Etihad, meanwhile, saw a fair share of its investments collapse right in front of its eyes: Air Berlin (AB1) , Alitalia, Jet Airways and most recently, the airline that is still holding on by a straw, Virgin Australia. At first glance, the investments were risky: Alitalia had constant issues with its unions, resulting in high operating costs; Air Berlin (AB1) faced a behemoth in Germany, Lufthansa (LHAB) (LHA) , as well as low-cost carriers from Europe; while Jet Airways, much like Air India and Vistara, struggled to contain its low-cost competitors. The latest to fall, Virgin Australia, embarked on a Game Change program in 2010. But with only one profitable year, 2012, under its belt, the airline finally entered into voluntary administration on April 21, 2020.

However, were they actually risky?

Trouble in Berlin

The Abu Dhabi-based airline purchased a 29% stake in Air Berlin (AB1) in late-2011. The German airline met its newest investors with a mountain of debt of more than $652 million (€600 million). Etihad gave a hefty sum for the carrier: it paid $79 million (€73 million) for the stake and it would lend $213 million (€196 million) to Air Berlin (AB1) in order for it to stay afloat.

Air Berlin (AB1) had ambitious plans, including joining the oneworld airline alliance, which it did in 2012. But the ambitious plans did not help the carrier’s financial position. From 2009 until its eventual demise in 2017, Air Berlin (AB1) had only one profitable year.

The relationship between the two went sour in 2017, as Etihad promised to provide financial support for Air Berlin (AB1) so that it could continue flying. The support never came, according to a lawsuit initiated by the German carrier’s insolvency administrator.

The Italian job

Etihad Airways invested in Alitalia in the summer of 2014. At the time, the deal, worth $2.3 billion (€1.7 billion), was already questionable. The flag carrier of Italy ended 2013 with a loss of $605 million (€557 million) and with a negative net final liquidity of $171 million (€158 million). The airline was navigating troubled skies even before Etihad stepped in.

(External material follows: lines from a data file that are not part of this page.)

Relaxed structures: Ti3C2As

In Ti3C2As, one C atom in 16 was replaced by B, F or Si. All runs used one cell of 48 atoms, in which the atoms and the lattice relaxed.

B substituting for C in Ti3C2As (P63/mmc), 1 in 16, relaxed in r2SCAN:
{"group": "P3m1", "cell": {"a": 6.326, "c": 16.96}, "sites": [["As", "1b", "1/3", "2/3", 0.2497], ["As", "1b", "1/3", "2/3", 0.7509], ["As", "3d", 0.3328, 0.1664, 0.2496], ["As", "3d", 0.3347, 0.1673, 0.7507], ["B", "1a", 0, 0, 0.5747], ["C", "1a", 0, 0, 0.9255], ["C", "1c", "2/3", "1/3", 0.0752], ["C", "1c", "2/3", "1/3", 0.4241], ["C", "3d", 0.0003, 0.5002, 0.9255], ["C", "3d", 0.1667, 0.3334, 0.0752], ["C", "3d", 0.1671, 0.3341, 0.4241], ["C", "3d", 0.5, 0, 0.5748], ["Ti", "1a", 0, 0, 0.1386], ["Ti", "1a", 0, 0, 0.3613], ["Ti", "1b", "1/3", "2/3", 0.0004], ["Ti", "1b", "1/3", "2/3", 0.4995], ["Ti", "1c", "2/3", "1/3", 0.6379], ["Ti", "1c", "2/3", "1/3", 0.8625], ["Ti", "3d", 0, 0.5, 0.1386], ["Ti", "3d", 0.0013, 0.5007, 0.3601], ["Ti", "3d", 0.1665, 0.3329, 0.8621], ["Ti", "3d", 0.1694, 0.3387, 0.6401], ["Ti", "3d", 0.3333, 0.1667, 0.0004], ["Ti", "3d", 0.3383, 0.1691, 0.4987]]}

B substituting for C in Ti3C2As (P63/mmc), 1 in 16, relaxed in PBEsol:
{"group": "P3m1", "cell": {"a": 6.235, "c": 17.026}, "sites": [["As", "1b", "1/3", "2/3", 0.2497], ["As", "1b", "1/3", "2/3", 0.7507], ["As", "3d", 0.333, 0.1665, 0.2496], ["As", "3d", 0.3345, 0.1672, 0.7506], ["B", "1a", 0, 0, 0.5738], ["C", "1a", 0, 0, 0.9265], ["C", "1c", "2/3", "1/3", 0.0741], ["C", "1c", "2/3", "1/3", 0.4251], ["C", "3d", 0, 0.5, 0.5738], ["C", "3d", 0.0003, 0.5001, 0.9265], ["C", "3d", 0.1667, 0.3334, 0.0741], ["C", "3d", 0.167, 0.3339, 0.4254], ["Ti", "1a", 0, 0, 0.1372], ["Ti", "1a", 0, 0, 0.3625], ["Ti", "1b", "1/3", "2/3", 0.0004], ["Ti", "1b", "1/3", "2/3", 0.4995], ["Ti", "1c", "2/3", "1/3", 0.6367], ["Ti", "1c", "2/3", "1/3", 0.8637], ["Ti", "3d", 0.0001, 0.5, 0.1373], ["Ti", "3d", 0.0013, 0.5006, 0.3615], ["Ti", "3d", 0.1666, 0.3331, 0.8634], ["Ti", "3d", 0.1697, 0.3394, 0.639], ["Ti", "3d", 0.3333, 0.1667, 0.0004], ["Ti", "3d", 0.3386, 0.1693, 0.4986]]}

F substituting for C in Ti3C2As (P63/mmc), 1 in 16, relaxed in r2SCAN:
{"group": "P3m1", "cell": {"a": 6.356, "c": 16.811}, "sites": [["As", "1b", "1/3", "2/3", 0.2497], ["As", "1b", "1/3", "2/3", 0.75], ["As", "3d", 0.3285, 0.1643, 0.7493], ["As", "3d", 0.3324, 0.1662, 0.2502], ["C", "1a", 0, 0, 0.925], ["C", "1c", "2/3", "1/3", 0.0754], ["C", "1c", "2/3", "1/3", 0.423], ["C", "3d", 0.1654, 0.3308, 0.4259], ["C", "3d", 0.1668, 0.3336, 0.0753], ["C", "3d", 0.5003, 0.0007, 0.9245], ["C", "3d", 0.5009, 0.0019, 0.5749], ["F", "1a", 0, 0, 0.579], ["Ti", "1a", 0, 0, 0.1387], ["Ti", "1a", 0, 0, 0.3623], ["Ti", "1b", "1/3", "2/3", 0.0001], ["Ti", "1b", "1/3", "2/3", 0.4995], ["Ti", "1c", "2/3", "1/3", 0.6402], ["Ti", "1c", "2/3", "1/3", 0.8602], ["Ti", "3d", 0.0018, 0.5009, 0.3598], ["Ti", "3d", 0.1664, 0.3329, 0.8614], ["Ti", "3d", 0.1778, 0.3556, 0.6417], ["Ti", "3d", 0.3338, 0.1669, 0.9999], ["Ti", "3d", 0.3555, 0.1777, 0.497], ["Ti", "3d", 0.5001, 0.0001, 0.1392]]}

F substituting for C in Ti3C2As (P63/mmc), 1 in 16, relaxed in PBEsol:
{"group": "P3m1", "cell": {"a": 6.27, "c": 16.845}, "sites": [["As", "1b", "1/3", "2/3", 0.2494], ["As", "1b", "1/3", "2/3", 0.7503], ["As", "3d", 0.3286, 0.1643, 0.7496], ["As", "3d", 0.3328, 0.1664, 0.2501], ["C", "1a", 0, 0, 0.9257], ["C", "1c", "2/3", "1/3", 0.0743], ["C", "1c", "2/3", "1/3", 0.424], ["C", "3d", 0.1656, 0.3311, 0.4268], ["C", "3d", 0.1668, 0.3337, 0.0742], ["C", "3d", 0.5004, 0.0008, 0.9253], ["C", "3d", 0.5009, 0.0019, 0.5743], ["F", "1a", 0, 0, 0.5774], ["Ti", "1a", 0, 0, 0.1375], ["Ti", "1a", 0, 0, 0.3631], ["Ti", "1b", "1/3", "2/3", 0.4999], ["Ti", "1b", "1/3", "2/3", 0.9998], ["Ti", "1c", "2/3", "1/3", 0.6392], ["Ti", "1c", "2/3", "1/3", 0.8614], ["Ti", "3d", 0.0018, 0.5009, 0.3612], ["Ti", "3d", 0.1667, 0.3334, 0.8621], ["Ti", "3d", 0.1771, 0.3541, 0.641], ["Ti", "3d", 0.3333, 0.1666, 0.9997], ["Ti", "3d", 0.353, 0.1765, 0.4973], ["Ti", "3d", 0.5, 0.0001, 0.1377]]}

Si substituting for C in Ti3C2As (P63/mmc), 1 in 16, relaxed in r2SCAN:
{"group": "P3m1", "cell": {"a": 6.392, "c": 16.905}, "sites": [["As", "1b", "1/3", "2/3", 0.2482], ["As", "1b", "1/3", "2/3", 0.7556], ["As", "3d", 0.3319, 0.1659, 0.2489], ["As", "3d", 0.3357, 0.1679, 0.7518], ["C", "1a", 0, 0, 0.9261], ["C", "1c", "2/3", "1/3", 0.0757], ["C", "1c", "2/3", "1/3", 0.4206], ["C", "3d", 0.0003, 0.5002, 0.9259], ["C", "3d", 0.1667, 0.3335, 0.0757], ["C", "3d", 0.168, 0.336, 0.422], ["C", "3d", 0.5002, 0.0003, 0.575], ["Si", "1a", 0, 0, 0.5737], ["Ti", "1a", 0, 0, 0.1386], ["Ti", "1a", 0, 0, 0.3607], ["Ti", "1b", "1/3", "2/3", 0.0008], ["Ti", "1b", "1/3", "2/3", 0.4985], ["Ti", "1c", "2/3", "1/3", 0.6389], ["Ti", "1c", "2/3", "1/3", 0.8632], ["Ti", "3d", 0.0046, 0.5023, 0.3575], ["Ti", "3d", 0.1658, 0.3316, 0.8628], ["Ti", "3d", 0.1792, 0.3584, 0.6452], ["Ti", "3d", 0.3334, 0.1667, 0.0009], ["Ti", "3d", 0.355, 0.1775, 0.4951], ["Ti", "3d", 0.5, 0.0001, 0.1389]]}

Si substituting for C in Ti3C2As (P63/mmc), 1 in 16, relaxed in PBEsol:
{"group": "P3m1", "cell": {"a": 6.301, "c": 16.958}, "sites": [["As", "1b", "1/3", "2/3", 0.2481], ["As", "1b", "1/3", "2/3", 0.7555], ["As", "3d", 0.3317, 0.1659, 0.2489], ["As", "3d", 0.3366, 0.1683, 0.7519], ["C", "1a", 0, 0, 0.9274], ["C", "1c", "2/3", "1/3", 0.0747], ["C", "1c", "2/3", "1/3", 0.421], ["C", "3d", 0.0005, 0.5002, 0.9271], ["C", "3d", 0.1668, 0.3335, 0.0747], ["C", "3d", 0.1678, 0.3356, 0.4232], ["C", "3d", 0.5001, 0.0001, 0.5739], ["Si", "1a", 0, 0, 0.5731], ["Ti", "1a", 0, 0, 0.1373], ["Ti", "1a", 0, 0, 0.3617], ["Ti", "1b", "1/3", "2/3", 0.0009], ["Ti", "1b", "1/3", "2/3", 0.4986], ["Ti", "1c", "2/3", "1/3", 0.6373], ["Ti", "1c", "2/3", "1/3", 0.8646], ["Ti", "3d", 0.0045, 0.5023, 0.3587], ["Ti", "3d", 0.166, 0.3319, 0.8642], ["Ti", "3d", 0.1795, 0.3591, 0.6443], ["Ti", "3d", 0.3335, 0.1667, 0.0009], ["Ti", "3d", 0.355, 0.1775, 0.4947], ["Ti", "3d", 0.5, 0.0001, 0.1377]]}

But the Abu Dhabi carrier was determined and hopeful. The Italian government made it clear that the airline, back then and much like now, has little time left. The then-transport minister of Italy Maurizio Lupi stated that either Alitalia improved or its only remaining option would be “abyss.” The daunting words, said in July 2014, did not sway Etihad.

“We believe in Alitalia. It is a great brand with enormous potential,” stated the then-president and chief executive of Etihad, James Hogan.

“With the right level of capitalization and a strong, strategic business plan, we have confidence the airline can be turned around and repositioned as a premium global airline once again.”

The main concern about the Italian airline was its employee costs. In 2013, Alitalia earned $3.4 billion (€3.2 billion) of revenue. Its labor costs? $713 million (€656 million). The concerns never went away: after struggling with losses, the company wanted to restructure in 2017. However, the unions rejected the plan. The  airline was forced to go into administration.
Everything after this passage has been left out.